The U.S. used 22.8 trillion feet of gas and 5.2 billion barrels of oil in 2009. Locked up by federal restrictions are approximately 43 billion barrels of oil and 286 trillion cubic feet of natural gas. Without access to these resources, average natural gas prices will rise 17% by 2030 and electricity prices will “necessarily skyrocket,” as Barack Obama once said, by 5%.

The net effect of our energy inaction will be a reduction in gross domestic product by $2.36 trillion cumulatively through 2029, or by 0.52% annually. We’d also be forgoing hundreds of thousands of high-paying energy and construction sector jobs here in the U.S. as well as missing a golden opportunity to sharply cut our trade deficit.

These are not climate fantasies derived by running faulty assumptions and bad data through inaccurate computer models. This is simple math, common sense and Economics 101. Energy is expensive. We’re leaving vast amounts in the ground while importing it from others. In a word: duh.

Oil accounts for about half our trade deficit. We spend hundreds of billions each year, much of it in borrowed Chinese money, to buy oil from abroad while we let ours sit in the ground. We depend on the world’s petrotyrants, including Russia’s Vladimir Putin, Iran’s Mahmoud Ahmadinejad and Venezuela’s Hugo Chavez, who are all too willing to use their energy wealth as a weapon.
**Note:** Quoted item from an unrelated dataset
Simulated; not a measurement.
{"formula": "C4H16Fe3N4Se4", "space_group": "C2/c", "property": "orbital make-up of the electronic states", "method": {"name": "r²SCAN+rVV10, with Löwdin's projections of the states", "program": "our DFT code", "known_error": "In our tests on 61 crystals, our DFT code and VASP agreed within 0.05 eV on a centre and 1 point on a share nine times in ten, but another choice of orbitals often changes a share by 10 to 60% of itself, and typically moves a centre by 0.1 eV, or by 0.3 for an early metal's d and 0.7 for a metal's p."}, "notes": ["Our DFT code projects the states on free atoms' orbitals, made orthogonal by Löwdin's method, and our own script averages over energy, so counts and shares are approximate.", "A shell's centre is the mean energy of the middle 80% of its filled states, over all its element's atoms, and its marks are the means around their 10% and 90% points. Its count includes its share of the bonds, so a formally empty shell has one too.", "Energies are from the valence-band top, and states are counted down to −12 eV. A shell may have gaps between its marks, so its centre is a mean and needn't be a level. Weight in a distant band can pull a mark far out, and the centre too.", "The shares of the highest filled and the lowest empty state are means over any states that are degenerate with them. Those within 0.3 eV can differ, since a flatter band nearby can outweigh that state.", "The rest of the states lies in shells that aren't named, such as most elements' outer s, or in no orbital, as between the atoms. Most metals' empty p shells aren't projected on, so their neighbours' counts and shares take in part of that weight.", "These states are calculated without spin–orbit coupling, which would split Se 4p.", "The remaining notes are on the crystal's structure and ground state.", "Without a U, the gap in r²SCAN+rVV10 of a compound with moments on an open d shell can be several times too narrow.", "r²SCAN+rVV10 can choose the wrong magnetic order, or give one to a crystal that really has none."], "caution": "Some of these results are doubtful; see the notes after them.", "structure": {"cell": {"a": 16.999, "b": 7.831, "c": 11.657, "beta": 121.47}, "sites": [["N", "8f", 0.1478, 0.0543, 0.953], ["N", "8f", 0.2428, 0.1332, 0.8235], ["H", "8f", 0.0677, 0.0751, 0.7437], ["H", "8f", 0.0812, 0.1386, 0.3024], ["H", "8f", 0.0933, 0.1032, 0.9567], ["H", "8f", 0.1748, 0.0864, 0.2014], ["H", "8f", 0.1734, 0.043, 0.5208], ["H", "8f", 0.2018, 0.2091, 0.7427], ["H", "8f", 0.1951, 0.378, 0.1694], ["H", "8f", 0.2485, 0.1231, 0.3769], ["Fe", "4c", 0.25, 0.25, 0], ["Fe", "8f", 0.0016, 0.4863, 0.6242], ["C", "8f", 0.116, 0.016, 0.3182], ["C", "8f", 0.1981, 0.035, 0.3014], ["Se", "8f", 0.0128, 0.2633, 0.498], ["Se", "8f", 0.1288, 0.4825, 0.8473]], "relaxed_in": "r²SCAN+rVV10", "starting_structure": "a measured one from the Crystallography Open Database"}, "values": {"filled_shells": {"N 2p": {"electrons_per_atom": 4.0, "centre_eV": -6.94, "lower_mark_eV": -9.6, "upper_mark_eV": -3.4}, "H 1s": {"electrons_per_atom": 0.5, "centre_eV": -7.26, "lower_mark_eV": -10.2, "upper_mark_eV": -4.3}, "Fe 3d": {"electrons_per_atom": 6.3, "centre_eV": -3.79, "lower_mark_eV": -5.2, "upper_mark_eV": -1.1}, "C 2p": {"electrons_per_atom": 2.8, "centre_eV": -6.96, "lower_mark_eV": -9.6, "upper_mark_eV": -4.4}, "Se 4p": {"electrons_per_atom": 4.8, "centre_eV": -2.82, "lower_mark_eV": -5.0, "upper_mark_eV": -1.1}}, "shares_within_0.3_eV_of_the_valence_band_top_percent": {"Fe 3d": 94, "Se 4p": 3, "H 1s": 1, "the rest": 2}, "shares_within_0.3_eV_of_the_conduction_band_bottom_percent": {"Fe 3d": 78, "Se 4p": 16, "H 1s": 1, "the rest": 4}, "shares_of_the_highest_filled_state_percent": {"Fe 3d": 93, "Se 4p": 3, "H 1s": 1, "the rest": 2}, "shares_of_the_lowest_empty_state_percent": {"Fe 3d": 89, "Se 4p": 6, "H 1s": 1, "the rest": 4}}, "ground_state": {"method": "r²SCAN+rVV10", "program": "our DFT code", "energy_above_hull_meV_per_atom": 52, "magnetic_order": "antiferromagnetic"}, "notes_on_the_results": {"notes": ["What a shell has below the lowest energy that is counted, as in the 2s bands of N, O and F, is left out, so its count can be short. That limit may run through a band here, so the marks and centres of H 1s may depend on it."]}, "run_times": {"this_property": ["Our DFT code, r²SCAN+rVV10 single point with density of states (124 atoms, 36 k-points, 140-point k-mesh for the density of states, spin-polarised): 24 min on 16 vCPUs (AMD EPYC)."]}}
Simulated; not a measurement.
{"material": "amorphous Si₁O₀.₈N₀.₈ on InAs", "family": "amorphous insulators on silicon, germanium and other cubic channels", "design": {"channel": "InAs", "host": "Si", "guest": null, "share": 0.4, "nitrogen": 0.5}, "what": "band alignment of amorphous Si₁O₀.₈N₀.₈ and InAs(001), as the mean of 10 stacks", "method": "A stack is periodic, with two abrupt interfaces on InAs(001), and has no native oxide, interlayer, hydrogen or fixed charge. Both of the channel's faces end in In. The insulator has just enough extra anions to take the electrons of the faces' cut bonds. The insulator was melted and quenched between the faces by the learned potential PET-MAD, with every mass set to 25 u, under restraints that keep the channel whole, its back bonds free of anions, the anions apart and the film unpolarised. Then r²SCAN relaxed it for up to about eight steps at one k-point, with the channel's inner planes held, and lined up the two sides by the potentials at their atoms. The insulator's edges are medians over 5 cells of the glass alone, which PET-MAD quenched and r²SCAN relaxed. They are from PBE0 with 1/ε∞ of exact exchange, in one snapshot of PET-MAD's zero-point and 300 K vibrations. The channel's edges are HSE06's at r²SCAN's lattice, with the valence edge raised as spin–orbit coupling raises r²SCAN's. The code is our DFT code, but for the channel's lattice and spin–orbit shift and the glass's ε∞, which are VASP's. The optical permittivity is from r²SCAN in VASP.", "check_against_measurements": {"summary": "This method failed its check, against internal photoemission from one group on 12 channels and photoemission from seven groups on silicon. Between channels, a change in the insulator's conduction edge over the channel's valence edge was 0.68 eV off (root mean square), where 0.5 was allowed and predicting no change gives 0.70. A change of insulator was 0.69 eV off for electrons, against 0.64, and 0.87 for holes, against 0.92. Without silica, both were about twice as far off as predicting no change. Against internal photoemission, the conduction edges of insulators other than silica lay 0.5 eV too low on silicon, on average, and 0.5 eV too high on germanium. Barriers for holes were 0.7 eV too high on average, and Al₂O₃'s and HfO₂'s on silicon 0.9 to 2.3 eV too high. Nine of the alloy channels weren't compared, SiGe among them. The channel's gap, which the barrier for electrons subtracts, is unchecked, as are the density, the permittivity and the bonds.", "properties": {}}, "caveats": ["The potential feels no long-range field, and it sets where the ions near the interface end up, and so the interface's dipole. Melting eight pairs again in r²SCAN moved their mean barriers by up to 0.7 eV, and the standard errors leave that out.", "A stack has a gap if r²SCAN gives it over 0.3 eV at its one k-point. The others are averaged in, and the mean is unsound if they are the majority.", "By our own rule, a cell is partly crystallised if its cations' strongest Bragg peak is over half a perfect crystal's. Glassy ones have 0.15 to 0.4 of it, and some lie between.", "The hybrid's gaps of these glasses can miss those of real films by about 2 eV either way. Silica's is 9.9 eV against a measured 8.9 (Afanas'ev and Stesmans, 2000)."], "percent_of_stacks_with_a_gap": 50.0, "channel_gap_ev": 0.236, "values": {"electron_barrier_ev": 4.072, "hole_barrier_ev": 2.12, "insulator_gap_ev": 6.428, "density_g_cm3": 2.489, "optical_permittivity": 2.884}, "standard_errors_of_sampling": {"electron_barrier_ev": 0.153, "hole_barrier_ev": 0.178, "insulator_gap_ev": 0.047, "density_g_cm3": 0.036, "optical_permittivity": 0.039}, "standard_deviation_between_stacks_ev": 0.396, "with_the_glass_edges_from": {"r2scan": {"electron_barrier_ev": 3.223, "hole_barrier_ev": 0.463}, "hse06": {"electron_barrier_ev": 3.486, "hole_barrier_ev": 1.146}, "dielectric_dependent_pbe0_at_rest": {"electron_barrier_ev": 4.146, "hole_barrier_ev": 2.038}}, "partly_crystallised_but_counted_with_the_rest": {"stacks": "0 of 10", "cells_of_the_glass": "0 of 5"}, "definitions": "The barrier for holes is the channel's valence edge less the insulator's, and that for electrons is the insulator's conduction edge less the channel's. By our own rule, the glass's valence edge passes over one filled level for every 20 anions, which in oxides usually puts it 0.2 to 0.7 eV under the highest, and with nitrogen can put it further. Its conduction edge passes over up to as many empty levels that are spread over fewer than ten atoms.", "run_times": ["r²SCAN and HSE06 on the channel's crystal in our DFT code (8 atoms): 52 s on 16 vCPUs (AMD EPYC).", "melt, quench and vibrations of the glass with PET-MAD, 6 runs (125 atoms): 1,807 to 3,124 s each on 4 vCPUs (AMD EPYC).", "r²SCAN relaxation of the glass in our DFT code, 5 runs (125 atoms): 89 to 434 s each on 16 vCPUs (AMD EPYC).", "levels of the glass in our DFT code, once with HSE06 and twice with dielectric-dependent PBE0, 5 runs (125 atoms): 281 to 481 s each on 16 vCPUs (AMD EPYC, Intel Xeon).", "r²SCAN relaxation of the glass in our DFT code, with no result: 279 s on 16 vCPUs (AMD EPYC).", "melt and quench of the insulator on the channel with PET-MAD, 10 runs (285 atoms): 1,287 to 1,804 s each on 16 vCPUs (AMD EPYC).", "r²SCAN relaxation of the stack in our DFT code, 10 runs (285 atoms): 273 to 1,124 s each on 16 vCPUs (AMD EPYC, Intel Xeon)."]}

President Obama announced on Tuesday an $8.3 billion loan guarantee to help build two nuclear reactors, a move that hopefully will invigorate the nuclear power industry after nearly three decades in which no new plants have been built. We applaud the move, but suspect it’s being done more to advance the chance for cap-and-trade legislation than to achieve energy independence.

We back an all-of-the-above approach and so, apparently, do the American people. Comments on a Bush-era rule to expand domestic drilling, held up by Interior Secretary Ken Salazar, ran 2-to-1 in favor of drilling here and now.

In addition to conventional sources of oil and natural gas, we have vast stores locked up in domestic shale formations. The Barnett Shale rock formations of Texas and Louisiana, the Bakken Shale formation in Montana and North Dakota, and the Marcellus Shale formation running through New York, Pennsylvania and other states may hold as much as 2,000 trillion cubic feet of this clean-burning, domestically produced fuel.

So just why are we leaving this job-creating economic windfall in the ground?